:: Text segment ::
As ${P_1},{P_2},...{P_n}$ are integer coefficient polynomials so gives integer values at integer points.

Now as ${P_1}$ is not zero polynomial

${\displaystyle{P_1}(x)>0}$ for some $\displaystyle{x \in Z}$

Then ${\displaystyle{P_1}(x)\ge{1}}$ or $P_1(x) \le -1$ as ${\displaystyle{P_1}(x)}$=integer

$\Rightarrow (P_1(x))^2 \ge P_1(x)$ or $0 \ge P_1(x) -(P_1(x))^2$

But it is given that ${{P_1}={{P_1}^{2}+{P_2}^{2}+...+{P_n}^{2}}}$

This implies $(P_2 (x))^2+...+(P_n (x) )^2 \le 0$. This is only possible if $(P_1(x))^2 = ... = (P_n(x))^2 = 0$

Hence the values of x for which $P_1 (x)$ is non-zero, $P_2(x) , ... , P_n(x)$ are all zero. The values of x for which $P_1(x) = 0$, we have $0=0+(P_2 (x))^{2}+...+(P_n(x))^2$ implying each is zero.

:: Assigned task ::
According to the proof above, why do the polynomials give integer values at integer points?

:: Source material ::
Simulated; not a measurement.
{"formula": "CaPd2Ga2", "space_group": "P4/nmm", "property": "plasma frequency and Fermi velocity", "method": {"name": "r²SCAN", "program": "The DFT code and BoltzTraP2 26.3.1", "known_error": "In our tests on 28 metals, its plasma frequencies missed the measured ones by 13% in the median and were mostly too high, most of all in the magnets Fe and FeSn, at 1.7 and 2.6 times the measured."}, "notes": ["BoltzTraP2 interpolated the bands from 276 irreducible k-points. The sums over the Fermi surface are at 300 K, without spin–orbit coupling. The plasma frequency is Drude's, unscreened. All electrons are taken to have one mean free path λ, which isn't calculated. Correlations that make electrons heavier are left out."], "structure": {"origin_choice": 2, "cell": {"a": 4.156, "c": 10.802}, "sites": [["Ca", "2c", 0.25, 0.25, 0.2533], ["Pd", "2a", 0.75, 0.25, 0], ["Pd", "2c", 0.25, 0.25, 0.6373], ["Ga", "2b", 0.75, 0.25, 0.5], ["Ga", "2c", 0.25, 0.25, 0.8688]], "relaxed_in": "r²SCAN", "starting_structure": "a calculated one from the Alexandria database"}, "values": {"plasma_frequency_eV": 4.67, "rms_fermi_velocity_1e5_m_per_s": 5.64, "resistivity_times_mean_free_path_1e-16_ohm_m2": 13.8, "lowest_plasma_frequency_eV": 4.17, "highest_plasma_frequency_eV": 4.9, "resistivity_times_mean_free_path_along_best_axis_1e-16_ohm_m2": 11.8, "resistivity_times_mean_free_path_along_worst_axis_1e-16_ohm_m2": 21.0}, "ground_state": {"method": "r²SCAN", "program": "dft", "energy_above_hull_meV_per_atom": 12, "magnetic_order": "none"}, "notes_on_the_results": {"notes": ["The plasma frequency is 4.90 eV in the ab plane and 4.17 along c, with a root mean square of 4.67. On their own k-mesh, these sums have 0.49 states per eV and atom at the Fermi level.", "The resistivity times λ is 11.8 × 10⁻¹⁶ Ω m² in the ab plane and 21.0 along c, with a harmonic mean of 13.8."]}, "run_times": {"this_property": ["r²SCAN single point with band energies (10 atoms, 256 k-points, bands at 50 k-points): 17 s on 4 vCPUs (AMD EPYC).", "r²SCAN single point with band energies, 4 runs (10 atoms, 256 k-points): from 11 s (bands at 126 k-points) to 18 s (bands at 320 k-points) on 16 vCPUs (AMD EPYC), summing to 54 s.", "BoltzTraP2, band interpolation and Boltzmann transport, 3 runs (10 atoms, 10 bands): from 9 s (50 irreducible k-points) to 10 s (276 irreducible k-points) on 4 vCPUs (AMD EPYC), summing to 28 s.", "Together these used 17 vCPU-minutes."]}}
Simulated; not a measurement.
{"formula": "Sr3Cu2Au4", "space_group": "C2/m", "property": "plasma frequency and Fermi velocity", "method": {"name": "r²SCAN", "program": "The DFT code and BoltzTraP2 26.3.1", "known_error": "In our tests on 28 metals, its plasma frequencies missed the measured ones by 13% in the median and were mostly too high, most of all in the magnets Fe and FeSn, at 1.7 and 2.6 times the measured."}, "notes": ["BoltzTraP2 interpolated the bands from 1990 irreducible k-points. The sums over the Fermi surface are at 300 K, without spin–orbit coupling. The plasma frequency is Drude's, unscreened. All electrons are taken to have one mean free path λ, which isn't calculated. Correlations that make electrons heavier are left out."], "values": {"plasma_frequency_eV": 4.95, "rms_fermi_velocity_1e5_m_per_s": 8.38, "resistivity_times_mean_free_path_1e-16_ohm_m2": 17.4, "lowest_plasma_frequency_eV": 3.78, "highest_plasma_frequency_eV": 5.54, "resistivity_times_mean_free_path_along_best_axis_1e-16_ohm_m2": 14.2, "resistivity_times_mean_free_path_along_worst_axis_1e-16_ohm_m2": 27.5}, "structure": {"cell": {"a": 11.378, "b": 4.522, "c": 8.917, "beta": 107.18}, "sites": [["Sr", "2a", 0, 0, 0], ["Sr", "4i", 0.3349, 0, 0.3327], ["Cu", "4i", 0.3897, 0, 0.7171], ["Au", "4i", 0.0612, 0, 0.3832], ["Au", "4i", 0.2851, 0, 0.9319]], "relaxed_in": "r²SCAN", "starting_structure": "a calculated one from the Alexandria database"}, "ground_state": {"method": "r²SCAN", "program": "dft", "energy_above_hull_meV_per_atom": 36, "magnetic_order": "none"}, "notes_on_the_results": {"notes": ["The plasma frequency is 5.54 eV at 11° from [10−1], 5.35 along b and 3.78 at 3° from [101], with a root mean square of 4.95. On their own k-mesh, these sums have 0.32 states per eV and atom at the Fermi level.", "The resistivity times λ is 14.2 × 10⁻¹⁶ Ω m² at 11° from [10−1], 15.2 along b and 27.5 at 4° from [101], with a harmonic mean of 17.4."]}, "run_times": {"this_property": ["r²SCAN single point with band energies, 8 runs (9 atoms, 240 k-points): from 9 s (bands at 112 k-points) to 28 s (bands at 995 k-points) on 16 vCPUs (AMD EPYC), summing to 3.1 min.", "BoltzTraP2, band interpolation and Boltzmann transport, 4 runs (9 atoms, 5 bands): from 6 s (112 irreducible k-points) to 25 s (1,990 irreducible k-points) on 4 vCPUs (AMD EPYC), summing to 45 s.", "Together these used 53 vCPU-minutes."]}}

:: Answer space ::
They have integer coefficients.